---------- Passage shown ----------
Lynne's Kitchen

You don't have to be a professional chef to cook tasty meals

Basil Pesto Chicken Pasta with Asparagus and Sundried Tomatoes

Now… say that 10x’s fast!!

This was a fabulous dish to say the least. Nothing is better than fresh basil pesto, asparagus, and pasta on a well-weathered Bay Area day! What I love about the basil pesto sauce is the freshness of it. I’ve bought ready-made packets and jars at the store before, and although its good for a quick pinch, when I can help it (and I have time for it), I like to make what I can from scratch. This sauce is great and although most recipes will call for pine nuts, I was inspired to use toasted walnuts instead. And it was complimented nicely by the Tomato Basil Bruschetta on cracked sourdough bread.

My Notes:

  • For the Basil Pesto Sauce, I substituted toasted walnuts for the pine nuts. I also dumped the entire Basil Pesto Sauce into the dish and may use less of it next time just so it doesn’t look so saturated – we’re talking SUPER GREEN. Depending on your personal preference, my advice would be to add half of the Basil Pesto Sauce to start off with and adjust to your liking as need be. But even at the full amount, it tasted fabulous and not overwhelming to the dish at all! (I sure wish I had some to warm up right now…)

Family Verdict:

‘Twas a good selection is what I interpreted from the “babe, this is good!” and the kids who came around when the pasta was finally addressed as “butterflies” with other methods of coaxing. The kids did an overall pass on the asparagus but managed to enjoy the pasta and chicken, although Little K did continue his food testing ritual of putting the asparagus in his mouth, chewing for a little bit, then spitting it all out. Coaxing was not as easy the following day on Little K (oddly enough he’s the kid that is more open to food in general); however, Big K did a wonderful job on cleaning his plate once he got into the groove that “green food is okay to eat”. Perhaps there are dishes kids consider one-hit-wonders?? Something about green food is just not appealing to kids.
----------
#### [Task brief]
Use the recipe post on basil pesto chicken pasta to answer these short questions.
(a) Which nuts replaced the pine nuts in the sauce?
(b) How much of the Basil Pesto Sauce does the writer advise adding to start off with?
(c) What was the pasta called when the kids came around?
---------- Material provided ----------
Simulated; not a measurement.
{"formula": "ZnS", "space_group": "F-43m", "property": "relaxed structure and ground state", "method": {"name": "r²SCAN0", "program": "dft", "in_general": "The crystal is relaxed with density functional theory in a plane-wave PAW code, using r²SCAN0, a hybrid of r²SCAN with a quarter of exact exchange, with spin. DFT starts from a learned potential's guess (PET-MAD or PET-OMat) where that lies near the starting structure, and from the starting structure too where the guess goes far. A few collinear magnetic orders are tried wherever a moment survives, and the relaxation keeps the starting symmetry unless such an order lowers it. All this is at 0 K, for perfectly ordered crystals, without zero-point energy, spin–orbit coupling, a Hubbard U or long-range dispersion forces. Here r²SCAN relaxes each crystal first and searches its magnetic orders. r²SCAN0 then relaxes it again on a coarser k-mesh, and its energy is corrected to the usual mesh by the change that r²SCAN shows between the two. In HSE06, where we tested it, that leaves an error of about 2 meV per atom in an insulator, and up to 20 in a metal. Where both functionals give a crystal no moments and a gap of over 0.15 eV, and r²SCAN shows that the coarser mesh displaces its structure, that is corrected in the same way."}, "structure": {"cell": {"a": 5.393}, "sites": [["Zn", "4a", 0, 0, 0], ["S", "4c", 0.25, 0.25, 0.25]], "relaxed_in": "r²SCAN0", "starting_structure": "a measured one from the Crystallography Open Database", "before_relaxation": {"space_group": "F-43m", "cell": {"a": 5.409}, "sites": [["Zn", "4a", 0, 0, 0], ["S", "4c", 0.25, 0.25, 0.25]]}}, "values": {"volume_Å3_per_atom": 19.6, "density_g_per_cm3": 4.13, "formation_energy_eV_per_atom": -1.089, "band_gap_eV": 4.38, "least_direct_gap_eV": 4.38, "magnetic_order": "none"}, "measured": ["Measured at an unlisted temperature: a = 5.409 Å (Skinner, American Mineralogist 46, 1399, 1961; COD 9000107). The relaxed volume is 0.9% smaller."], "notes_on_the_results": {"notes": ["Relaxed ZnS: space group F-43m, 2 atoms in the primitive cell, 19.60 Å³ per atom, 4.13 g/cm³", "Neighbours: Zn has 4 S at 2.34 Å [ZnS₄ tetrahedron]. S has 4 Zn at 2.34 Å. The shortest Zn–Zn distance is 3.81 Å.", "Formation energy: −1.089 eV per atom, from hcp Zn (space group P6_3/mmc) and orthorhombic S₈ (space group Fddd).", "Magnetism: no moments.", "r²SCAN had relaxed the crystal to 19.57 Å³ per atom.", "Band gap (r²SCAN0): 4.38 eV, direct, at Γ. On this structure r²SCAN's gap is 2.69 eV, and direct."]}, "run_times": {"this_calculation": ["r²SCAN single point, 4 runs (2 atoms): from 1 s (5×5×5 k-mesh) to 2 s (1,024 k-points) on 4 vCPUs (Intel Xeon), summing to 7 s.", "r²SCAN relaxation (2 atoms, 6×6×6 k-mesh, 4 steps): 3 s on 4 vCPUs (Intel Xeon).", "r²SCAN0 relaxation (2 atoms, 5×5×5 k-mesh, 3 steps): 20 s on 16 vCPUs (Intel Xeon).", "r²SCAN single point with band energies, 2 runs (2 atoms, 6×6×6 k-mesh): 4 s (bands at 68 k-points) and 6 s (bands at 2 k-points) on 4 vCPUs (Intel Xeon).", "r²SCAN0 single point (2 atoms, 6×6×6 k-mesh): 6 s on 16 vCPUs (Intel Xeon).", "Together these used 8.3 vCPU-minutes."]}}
----------
#### [Response to the exercise]
(a) Toasted walnuts.
(b) Half of it.
(c) "Butterflies".